Acid and redox reaction rates of CH3OH-O2 mixtures on polyoxometalate (POM) clusters, together with isotopic, spectroscopic, and theoretical assessments of catalyst properties and reaction pathways, were used to define rigorous descriptors of reactivity and to probe the compositional effects for oxidative dehydrogenation (ODH) and dehydration reactions. 31P-MAS NMR, transmission electron microscopy and titrations of protons with di-tert-butylpyridine during catalysis showed that POM clusters retained their Keggin structure upon dispersion on SiO2 and after use in CH3OH reactions. The effects of CH3OH and O2 pressures and of D-substitution on ODH rates show that C–H activation in molecularly adsorbed CH3OH is the sole kinetically relevant step and leads to reduced centers as intermediates present at low coverages; their concentrations, measured from UV–vis spectra obtained during catalysis, are consistent with the effects of CH3OH/O2 ratios predicted from the elementary steps proposed. First-order ODH rate constants depend strongly on the addenda atoms (Mo vs W) but weakly on the central atom (P vs Si) in POM clusters, because C–H activation steps inject electrons into the lowest unoccupied molecular orbitals (LUMO) of the clusters, which are the d-orbitals at Mo6+ and W6+ centers.

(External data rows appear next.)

When OH⁻ attack on Si(GeH3)F2–H (molecular model of SiGe) in water with rupture of the Si–H bond (3 extra explicit H2O, [etchant] = 1 M, associative pathway) is calculated with LC-ωPBE-D3(BJ)/SMD//B3LYP-D4 (remark: this method missed its lab check; another path, with a much lower barrier, may be taken instead), the Gibbs energy of activation at 25 °C taken as the largest increase from the reactants or any preceding minimum is 79.6 kJ/mol and the base-10 logarithm of the per-bond Eyring rate in s⁻¹ at 25 °C and an etchant concentration of 1 mol L⁻¹ is -1.2.
We ran ωB97M-V/C-PCM//B3LYP-D4 on the reaction of H2O2 with TaO(OH)2–OTaO(OH)2 (model compound for Ta2O5) in water that cleaves the Ta–O linkage but not the reagent's O–O bond (pathway other than the lowest located, new ligand first coordinates at the metal center, 3 additional waters treated explicitly, 1 molar etchant) (remark: this method missed its lab check; the metal has fewer neighbors than in many solids, so may react far more easily than its film; the metal may hold too few waters; ωB97M-V's barriers on metals are below measured ones; forms with a further bridge, which can be much lower, were left out) and found that its Gibbs energy of activation at 25 °C taken as the largest increase from the reactants or any preceding minimum is 80.4 kJ/mol.
When Ta–N bond breaking by HF2⁻(aq) in the TaO(OH)2-NHTaO(OH)2 cluster model of an oxidized Ta nitride surface (explicit solvation by 3 further H2O, 1 mol dm⁻³ etchant, mechanism in which the metal first coordinates the new ligand) is calculated with LC-ωPBE-D3(BJ)/SMD//B3LYP-D4 (remark: this method missed its lab check; the metal has fewer neighbors than in many solids, so may react far more easily than its film; the metal may hold too few waters; ωB97M-V's barriers on metals are below measured ones; forms with a further bridge, which can be much lower, were left out), the Gibbs energy of activation at 25 °C taken as the largest increase from the reactants or any preceding minimum is 53.6 kJ/mol and the base-10 logarithm of the per-bond Eyring rate in s⁻¹ at 25 °C and an etchant concentration of 1 mol L⁻¹ is 3.4.
We ran PBE0-D3(BJ)/SMD//B3LYP-D4 on F⁻-induced Si–H bond scission in the SiGe model cluster Si(GeH3)(SiH3)(OH)–H in water (3 additional explicit water molecules, 1 M etchant, associative pathway, not the lowest path found) (remark: this method missed its lab check) and found that its Gibbs energy of activation at 25 °C taken as the largest increase from the reactants or any preceding minimum is 79.1 kJ/mol.
When V–O bond cleavage in VO(OH)2-OVO(OH)2 (a cluster model of V2O5) by HF2⁻ in aqueous solution (explicit solvation by 3 further H2O, 1 mol dm⁻³ etchant, mechanism in which the metal first coordinates the new ligand) is calculated with ωB97M-V/C-PCM//B3LYP-D4 (remark: this method missed its lab check; the metal has fewer neighbors than in many solids, so may react far more easily than its film; the metal may hold too few waters; ωB97M-V's barriers on metals are below measured ones; forms with a further bridge, which can be much lower, were left out), the Gibbs energy of activation at 25 °C taken as the largest increase from the reactants or any preceding minimum is 52.1 kJ/mol and the base-10 logarithm of the per-bond Eyring rate in s⁻¹ at 25 °C and an etchant concentration of 1 mol L⁻¹ is 3.7.
We ran PBE0-D3(BJ)/SMD//B3LYP-D4 on Si–Ge bond cleavage in SiH(GeH3)F-GeH3 (a cluster model of SiGe) by OH⁻ in aqueous solution (3 additional explicit water molecules, 1 M etchant, associative pathway, not the lowest path found) (remark: this method missed its lab check; rough, as a constrained structure stands in for a saddle; ωB97M-V's barriers for Ge and SiGe are far above those from measured etch rates) and found that its Gibbs energy of activation at 25 °C taken as the largest increase from the reactants or any preceding minimum is 44.8 kJ/mol.
We ran r2SCAN-D4/SMD//B3LYP-D4 on Ge–Sn bond cleavage in GeH3-SnH3 (a cluster model of GeSn) by OH⁻ in aqueous solution (reactants plus 3 explicit H2O, etchant conc. 1 M, direct non-adduct route) (remark: this method missed its lab check) and found that its Gibbs energy of activation at 25 °C taken as the largest increase from the reactants or any preceding minimum is 88.9 kJ/mol and its base-10 logarithm of the per-bond Eyring rate in s⁻¹ at 25 °C and an etchant concentration of 1 mol L⁻¹ is -2.8.
When the breaking of the Si–N bond by aqueous HF plus H3O⁺ in a Si(OSiH3)3-NHSiH3 cluster representing silicon oxynitride (3 more waters included explicitly, 1 mol dm⁻³ etchant with its components already associated, proceeds associatively) is calculated with ωB97M-V/C-PCM//B3LYP-D4 (remark: this method missed its lab check; ωB97M-V's Si-N barriers are far below those from measured etch rates), the Gibbs energy of activation at 25 °C taken as the largest increase from the reactants or any preceding minimum is 32.3 kJ/mol and the per-bond log10 TST rate (rate in s⁻¹) for 1 M preassociated etchant at T = 25 °C is 7.1.
We ran r2SCAN-D4/SMD//B3LYP-D4 on F⁻-induced scission of the Si-Cl bond of the halogen-etched Si model cluster Si(SiH3)3-Cl in water (3 extra explicit H2O, [etchant] = 1 M, associative pathway) (remark: this method missed its lab check; rough, as its top isn't a saddle) and found that its Gibbs energy of activation at 25 °C taken as the largest increase from the reactants or any preceding minimum is 44.0 kJ/mol and its base-10 logarithm of the per-bond Eyring rate in s⁻¹ at 25 °C and an etchant concentration of 1 mol L⁻¹ is 5.1.
When aqueous Si–O bond cleavage in the low-k SiCOH model cluster Si(OSiH3)2(CH3)–OSiH3 by H2O with the assistance of ethylenediamine (3 extra explicit H2O, [etchant] = 1 M, associative pathway) is calculated with r2SCAN-D4/SMD//B3LYP-D4 (remark: this method missed its lab check), the Gibbs energy of activation at 25 °C taken as the largest increase from the reactants or any preceding minimum is 55.1 kJ/mol and the base-10 logarithm of the per-bond Eyring rate in s⁻¹ at 25 °C and an etchant concentration of 1 mol L⁻¹ is 3.1.
We ran ωB97M-V/SMD//B3LYP-D4 on the reaction in which HO2⁻ in water oxidizes the silicon–silicon bond of the Si model cluster Si(SiH3)3-SiH3 (with 3 extra water molecules treated explicitly, 1 mol L⁻¹ etchant, oxidation via a multistep mechanism) (remark: this method missed its lab check) and found that its Gibbs energy of activation at 25 °C taken as the largest increase from the reactants or any preceding minimum is 37.3 kJ/mol, its base-10 logarithm of the per-bond Eyring rate in s⁻¹ at 25 °C and an etchant concentration of 1 mol L⁻¹ is 6.3 and its log_10 of the per-bond second-order Eyring rate constant (M⁻¹ s⁻¹) at 25 °C in the dilute limit is 6.3.
When the aqueous SiF3-OSiH3 + H3PO4 reaction (Si–O cleavage, SiO2 cluster model) (3 additional explicit water molecules, 1 M etchant, associative pathway, not the lowest path found) is calculated with ωB97M-V/C-PCM//B3LYP-D4 (remark: this method missed its lab check; rough, as a constrained structure stands in for a saddle), the Gibbs energy of activation at 25 °C taken as the largest increase from the reactants or any preceding minimum is 58.3 kJ/mol.
When the aqueous oxidation of the Si-Si bond of SiH-Si at a corner of a ten-atom cage cut from silicon and capped with H, as on a (111) face (a cluster model of silicon) by HO2⁻ (3 further explicit waters, etchant at 1 mol/L, multistep oxidation) is calculated with r2SCAN-D4/SMD//B3LYP-D4 (remark: this method missed its lab check), the Gibbs energy of activation at 25 °C taken as the largest increase from the reactants or any preceding minimum is 33.7 kJ/mol and the base-10 logarithm of the per-bond Eyring rate in s⁻¹ at 25 °C and an etchant concentration of 1 mol L⁻¹ is 6.9.
When the aqueous cleavage of the Si-O bond of SiF-O at a corner of the cage Si4O6, whose other corners bear H (a cluster model of SiO2) by acid hydrolysis with H3O⁺ (3 further explicit waters, etchant at 1 mol/L, a second alternative to the lowest path found, associative path) is calculated with ωB97M-V/C-PCM//B3LYP-D4 (remark: this method missed its lab check; probably too high, as the hydronium must stay beside the bond), the Gibbs energy of activation at 25 °C taken as the largest increase from the reactants or any preceding minimum is 87.2 kJ/mol.
We ran PBE0-D3(BJ)/SMD//B3LYP-D4 on acid hydrolysis of the Si–N bond in the silicon nitride cluster model Si(OH)3-N(SiH3)2 by H3O⁺ in aqueous solution (3 extra explicit H2O, [etchant] = 1 M, associative pathway) (remark: this method missed its lab check; ωB97M-V's Si-N barriers are far below those from measured etch rates) and found that its Gibbs energy of activation at 25 °C taken as the largest increase from the reactants or any preceding minimum is 74.0 kJ/mol and its base-10 logarithm of the per-bond Eyring rate in s⁻¹ at 25 °C and an etchant concentration of 1 mol L⁻¹ is -0.2.
When the aqueous cleavage of the Si-O bond of Si(CH3)3-OSiH3 (a cluster model of a low-k organosilicate) by water (3 further explicit waters, in pure water, direct path with no adduct) is calculated with ωB97M-V/C-PCM//B3LYP-D4 (remark: this method missed its lab check), the Gibbs energy of activation at 25 °C taken as the largest increase from the reactants or any preceding minimum is 162.3 kJ/mol and the log10 k (Eyring, per bond, k in s⁻¹, 25 °C, pure water) is -15.6.
When the aqueous In–P oxidation reaction between H2O2 and the In(OH)2(H2O)–PH2 molecular cluster model of InP (with 3 extra water molecules treated explicitly, 1 mol L⁻¹ etchant, oxidation via a multistep mechanism) is calculated with DLPNO-CCSD(T)/CBS//B3LYP-D4 plus ωB97M-V/SMD solvation (remark: this method missed its lab check; the metal has fewer neighbors than in many solids, so may react far more easily than its film; the metal may hold too few waters; ωB97M-V's barriers on metals are below measured ones), the Gibbs energy of activation at 25 °C taken as the largest increase from the reactants or any preceding minimum is 98.7 kJ/mol and the base-10 logarithm of the per-bond Eyring rate in s⁻¹ at 25 °C and an etchant concentration of 1 mol L⁻¹ is -4.5.
We ran ωB97M-V/SMD//B3LYP-D4 on Si–H bond scission in SiF3-H by F⁻(aq) (3 additional explicit water molecules, 1 M etchant, associative pathway, not the lowest path found) (remark: this method missed its lab check; rough, as a constrained structure stands in for a saddle) and found that its Gibbs energy of activation at 25 °C taken as the largest increase from the reactants or any preceding minimum is 79.1 kJ/mol.
We ran r2SCAN-D4/SMD//B3LYP-D4 on the aqueous MoO2(OH)-OMoO2OH + H3PO4 reaction (Mo–O cleavage, MoO3 cluster model) (explicit solvation by 3 further H2O, 1 mol dm⁻³ etchant, mechanism in which the metal first coordinates the new ligand) (remark: this method missed its lab check; the metal has fewer neighbors than in many solids, so may react far more easily than its film; the metal may hold too few waters; ωB97M-V's barriers on metals are below measured ones; forms with a further bridge, which can be much lower, were left out) and found that its Gibbs energy of activation at 25 °C taken as the largest increase from the reactants or any preceding minimum is 26.2 kJ/mol and its base-10 logarithm of the per-bond Eyring rate in s⁻¹ at 25 °C and an etchant concentration of 1 mol L⁻¹ is 8.2.
When Nb–O bond cleavage in NbO(OH)2-ONbO(OH)2 (a cluster model of Nb2O5) by HF2⁻ in aqueous solution (explicit solvation by 3 further H2O, 1 mol dm⁻³ etchant, mechanism in which the metal first coordinates the new ligand) is calculated with LC-ωPBE-D3(BJ)/SMD//B3LYP-D4 (remark: this method missed its lab check; the metal has fewer neighbors than in many solids, so may react far more easily than its film; the metal may hold too few waters; ωB97M-V's barriers on metals are below measured ones; forms with a further bridge, which can be much lower, were left out), the Gibbs energy of activation at 25 °C taken as the largest increase from the reactants or any preceding minimum is 43.4 kJ/mol and the base-10 logarithm of the per-bond Eyring rate in s⁻¹ at 25 °C and an etchant concentration of 1 mol L⁻¹ is 5.2.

H-atom addition energies (HAE) at O-atoms in POM clusters represent the relevant theoretical probe of the LUMO energies and of ODH reactivity. The calculated energies of ODH transition states at each O-atom depend linearly on their HAE values with slopes near unity, as predicted for late transition states in which electron transfer and C–H cleavage are essentially complete. HAE values averaged over all accessible O-atoms in POM clusters provide the appropriate reactivity descriptor for oxides whose known structures allow accurate HAE calculations. CH3OH dehydration proceeds via parallel pathways mediated by late carbenium-ion transition states; effects of composition on dehydration reactivity reflect changes in charge reorganizations and electrostatic forces that stabilize protons at Brønsted acid sites.